We here on the blog have been feeling that lately we've been losing some focus. With more boisterous and demanding readership, an election campaign, and fewer (non-graduating) writers, the pressure (and temptation) to spit out easy personality-centered posts is hard to resist. This is an attempt to step back and re-balance. Though it may not be in your face, this blog is and has always been based on a certain type of philosophy, which goes beyond reporting news, or having a personal pulpit. By creating this mission statement, we're laying out the values and goals we aspire to with our blog. We hope that it will give both ourselves and our readers clear(ish) expectations of our journalism, and our community here on the blog. We hope that by laying out these expectations and aspirations, we'll help ourselves live up to them, and help you understand the place we're coming from. Bear in mind that this exercise is somewhat platonic - this is a chair in the sky - but this is the chair we'll be trying to approximate, though we may not always make it.
Our Mission:
- To use our experience, networks, and knowledge base to empower UBC students to educate themselves about campus and university affairs. We will present issues, deliver background as clearly as possible, and use those issues as springboards for open discussion.
- To be inclusive. We will strive to engage as many students as possible and invite our fellow university community members to participate in discussion that is relevant to them.
- To thoroughly discuss the issues themselves and where people fit into them rather than the other way around.
- To provide intelligent and insightful commentary and perspectives on issues relating to UBC and the UBC community.
- To create a lively and respectful forum for debate and discussion of campus and higher education issues
Our Values:
- The balance of facts in concert with perspective; the understanding that this balance is fine but adjustable.
- Respect and trust in each other.
- Refusing to obliterate our unique voices and positionalities (or those of our readers) in pseudo-objective conceits.
- The assumption of the intelligence of our readers.

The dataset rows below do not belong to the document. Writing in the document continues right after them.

K2Sr2CuO2F4 (space group I4/mmm) by r²SCAN => ρ 4.01 g/cc, energy relative to competing phases 75 meV per atom, cohesive energy Ec 4.52 eV per atom
Co₆Fe₃Pr₂Si₉ (space group Cmmm) by r²SCAN => ρ 6.66 g/cc, energy relative to competing phases 42 meV per atom, DOS(EF) 0.27 per eV per atom
BaP₂Se₆Sr (space group Pc) by r2SCAN+rVV10 => ρ 4.55 g/cc, energy relative to competing phases 5 meV per atom, cohesive energy Ec 3.92 eV per atom
Ce2Ni2Al (space group P4/mbm) by r²SCAN => ρ 7.36 g/cc, energy relative to competing phases 61 meV per atom, cohesive energy Ec 4.59 eV per atom, DOS(EF) 1.31 per eV per atom
Co₂Fe₃La (space group P6/mmm) by GGA-PBE => ρ 7.69 g/cc, energy relative to competing phases 91 meV per atom, cohesive energy Ec 4.82 eV per atom, DOS(EF) 1.03 per eV per atom
GeLiMn (space group F4̄3m) by r²SCAN => ρ 4.15 g/cc, energy relative to competing phases 102 meV per atom, cohesive energy Ec 3.08 eV per atom, DOS(EF) 0.22 per eV per atom
LiScSe2 (space group I-42d) by r²SCAN => ρ 3.29 g/cc, energy relative to competing phases 192 meV per atom, cohesive energy Ec 4.30 eV per atom
LiRh₂V (space group Fm3̄m) by r²SCAN => ρ 8.69 g/cc, energy relative to competing phases -93 meV per atom, cohesive energy Ec 4.74 eV per atom, DOS(EF) 0.13 per eV per atom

- Accessibility to UBC's complete student body
- due diligence with facts and source checking.
Our philosophy:
Think of our blog as broccoli: it may not be the most attractive and appealing food, but damn if it's not good for you and ultimately delicious. While we may have named ourselves the "insiders," we do not subscribe to the duality of in/out; we recognize the value of different brands of involvement unlike our own. Relating items from the weekly news-cycle to longer term issues is a priority. Gossip will be minimal, but juicy when we do run it. The AMS is not the centre of the universe. Our posts will be accessible on several levels of previous knowledge. The spirit of investigation and depth of analysis are important to us. We write what we're interested in, without presumptions of doing everything and satisfying everyone.